Often people think of wildness as being out of control. But we are surrounded by wildness that is under control. Perhaps a better word is rawness. Rawness is an experience that isn’t influenced by illusion. There is a control pattern everywhere, holding the possibility of this world’s beautiful emergence into serving its purposes. Your wildness, your rawness can serve your true purpose when it is under the influence of love. It will serve the purposes of your community. It will serve the purposes of life itself because that energy is about Life and Love.
Part of the belief in the illusion is that if you break out of it things will fall apart, there will be anarchy. When you allow yourself to face your beliefs and your illusion, it can feel like confusion. There can be a period of uncertainty. This is an important time, because fear can send you back and the opportunity for freedom can be lost. You may even feel desperate. When something is being born, something will be falling apart at the same time. This is a good time to surround yourself with friends who know how to do this and who know who you really are.
Who you are longs to be set free from the illusion and live under the control of the influence of love. Love animates everything. So under that influence we create in harmony with all of Creation. When we do this consciously, we participate with all conscious beings, known and unknown, to create a field of raw potential, for heaven to be born and known here on earth.
In the Northern Hemisphere we’re heading into the time of year that is quieter, darker, and more still; a time when more internal work can be done. This is a time where many people create space to think and feel and be in an internal review. And then Thanksgiving and Christmas come around and they go back to their families where all these beliefs were learned. These old beliefs present themselves in full force because that’s where the belief patterns were set up. I would encourage you to take advantage of that. When you are in the presence of someone who knows your old pattern—your familiar pattern—they may do you the favor of reminding you of who you’re supposed to be, based in that old pattern. They may ask, Who the heck do you think you are, changing things?
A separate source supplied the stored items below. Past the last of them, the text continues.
Q: What does an ML model of a dielectric-dependent hybrid + SOC give for the lead metastannate–KTa₀.₂₅Nb₀.₇₅O₃ heterointerface on a (001) K₀.₅Ag₀.₅NbO₃ substrate (remark: this method failed a lab check)?
A: The valence-band edge of PbSnO₃ above that of KTa₀.₂₅Nb₀.₇₅O₃ is 0.48 eV.

Task: estimate the ML-HSE result for lithium lanthanum oxide (LiLaO₂) [No. 12].
Answer: estimated bandgap 5.03 eV

Task: estimate the ML-r2SCAN and r2SCAN+rVV10 result for Ba₂GeSb₂ [No. 14].
Answer: εs 17.3

Task: estimate the ML-r2SCAN+rVV10 with HSE06 band edges result for Ba₂PCl(10-14) with a palladium monosilicide (101) overlayer (remark: this method failed a lab check).
Answer: electron barrier height 0.68 eV

Task: estimate the ML-r2SCAN+U+rVV10 result for manganese iridium bromide (MnIrBr₆) [No. 162].
Answer: estimated bandgap 0.00 eV

Task: estimate the ML-r²SCAN result for silver barium magnesium iodide (Ag₂BaMgI₆) [No. 4].
Answer: ε∞ 4.24

Task: estimate the ML-r²SCAN result for the (011) double perovskite Ca₂LaNbO₆ surface (from the bulk band edges).
Answer: ionisation energy 4.68 eV

Task: estimate the ML-HSE result for Ba₂SbH [No. 129].
Answer: estimated bandgap 1.16 eV

Task: estimate the ML-r2SCAN and HSE06 result for SrAm₄Hf₃Ga₄O₁₉ [No. 149].
Answer: ε∞ 4.13

Q: What does ML-r²SCAN give for the (0001) surface plane of titanium copper boride (Ti₄CuB₆) [No. 187]?
A: The surface energy per unit area is 2.32 J/m^2.

Q: What does ML-GGA-PBEsol give for the Fe-Pd compound Fe₈Pd [No. 139]?
A: The resistivity ρ at 300 K is 7.0 micro-ohm cm.

Task: estimate the ML-HSE06 + SOC result for the GaAsSb (Sb fraction 0.5625)–GeSn (Sn fraction 0.0625) heterointerface on a (001) InP substrate (remark: this method failed a lab check).
Answer: conduction-band edge of Ge₀.₉₃₇₅Sn₀.₀₆₂₅ above that of GaAs₀.₄₃₇₅Sb₀.₅₆₂₅ -0.37 eV

Q: What does ML-r²SCAN give for the Pt–Mn antisite pair in Mn-Pt compound MnPt₂ [No. 139] (charge: 0)?
A: The close anti-site pair energy is 1.09 eV.

Task: estimate the ML-r²SCAN result for Ca2LaMo19O52 [P4/nmm] (remark: without LO-TO splitting).
Answer: highest phonon wavenumber at q = 0 (without LO–TO splitting) 916 cm⁻¹

Q: What does ML-r2SCAN+U+rVV10 give for cadmium cobalt chloride (Cd₃CoCl₈) [No. 43]?
A: The conduction-band effective mass is 17.8 m0.

Task: estimate the ML-r²SCAN result for zirconium tin oxide (Zr₃SnO₈) [No. 3].
Answer: conduction-band effective mass 1.37 m0

Q: What does ML-r²SCAN give for the (110) surface plane of titanium iridium oxide (Ti₅IrO₁₂) [No. 113]?
A: The surface energy per unit area is 0.95 J/m^2.

Task: estimate the ML-r2SCAN with HSE06 band edges result for an IrGa/O-terminated diamond(111) Schottky contact (remark: this method failed a lab check).
Answer: electron barrier height 4.10 eV

Q: What does ML-r2SCANh give for zinc strontium oxide (ZnSrO₂) [No. 166]?
A: The εs is 7.4.

Q: What does ML-HSE give for MgGa₂₈GeP₉N₂₁ [No. 11]?
A: The ε∞ is 6.48.

Q: What does ML-HSE give for the (100) SnP₂O₃Cl₈ surface [No. 2] (from the bulk band edges)?
A: The ionisation energy is 8.13 eV.

Q: What does ML-r2SCAN+rVV10 give for amorphous La-Hf-Mg-Al-O (cation ratio La:Hf:Mg:Al = 62:17:13:8) (remark: a learned potential made the glass)?
A: The ρ is 6.37 g/cm^3.

Q: What does ML-r2SCAN with hybrid band edges give for a-Hf₀.₉Zr₀.₁O₂/3C-SiC (remark: a learned potential made the glass; this method failed a lab check)?
A: The conduction band discontinuity (barrier for electrons) is 2.36 eV.

Task: estimate the ML-r2SCAN with HSE06 band edges result for Sc on 4H-SiC(000-1) (remark: this method failed a lab check).
Answer: electron barrier height 1.08 eV

Q: What does an ML model of a dielectric-dependent hybrid + SOC give for β-In2O3/β-AlIn0.5Ga0.5O3 on β-Al1.25Ga0.75O3(001) (remark: this method failed a lab check)?
A: The conduction-band edge of β-AlIn₀.₅Ga₀.₅O₃ above that of β-In₂O₃ is 1.37 eV.

Q: What does ML-r²SCAN give for tantalum iron aluminum antimonide (Ta₂Fe₃AlSb) [No. 62]?
A: The ε∞ is 25.1.

Q: What does ML-r2SCAN+rVV10 give for Rh2RuTe6 [P2/m]?
A: The estimated bandgap is 0.00 eV.

Task: estimate the ML-r2SCAN+rVV10 result for Ra15RuTe24 [P1].
Answer: estimated bandgap 0.54 eV

Q: What does ML-r²SCAN give for amorphous Fe74P14B12 (remark: a learned potential made the glass)?
A: The formation energy E_f is -0.07 eV/atom.

Q: What does ML-r²SCAN give for the In–Mo antisite pair in indium molybdenum oxide (In₂Mo₃O₁₂) [No. 60] (charge: 0)?
A: The close anti-site pair energy is 4.96 eV.

Q: What does ML-HSE give for YVMoO6 [P21/c]?
A: The estimated bandgap is 2.19 eV.

Task: estimate the ML model of the study of adsorption in HSE06+D4 (starting from r2SCAN's structures) result for the (001) surface plane of zirconium zinc germanide (ZrZnGe₂) [No. 123].
Answer: H* adsorption energy ΔE_ads (hybrid DFT, HSE06+D4) 0.03 eV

There’s a blessing in that. You may think of it as hard work, but you’re holding a space for your own transformation. And your transformation is an invitation to anyone else to do the same for themselves. They may realize they don’t have to live out of all the boxes that they’ve believed about themselves. They don’t have to think about themselves in the context that felt safe for so many years, but which does not make them happy.
Do I still have some of those old beliefs to discover? Yes, I do. Do I still have things to apologize for? Yes, I do.
One of the virtues of saying I’m sorry is that the window into the future is clearer. I can see more accurately where I’m going and let go of where I’ve been. We have the power to break out of the box, allowing the influence of love to guide our life when we say, I’m sorry, I didn’t even know I was living out of that belief. I repent. I am changing. We open ourselves to the possibility of what the rest of our life could be about, whether we have a month, a year, five years or fifty years.
Most of us have the joy of knowing there’s so much more to do, so much more to create, so many songs to hear or write, so much music to play, so many poems or dances to perform. We can choose to live under the influence of that creative possibility.
I invite you to explore the beliefs that you have had about what it was to be a good child, what it was to be a good teenager or a good woman, a good professional, or a good citizen. I invite you to step into the awareness of whatever beliefs you may have, so you can have authority over them. Not to judge them, but just to know that they are present and that standing above your set of beliefs, your way of identifying yourself, you can be of service. But only if you recognize that it isn’t who you are. You are not a person in a box. You are the spirit that transcends it.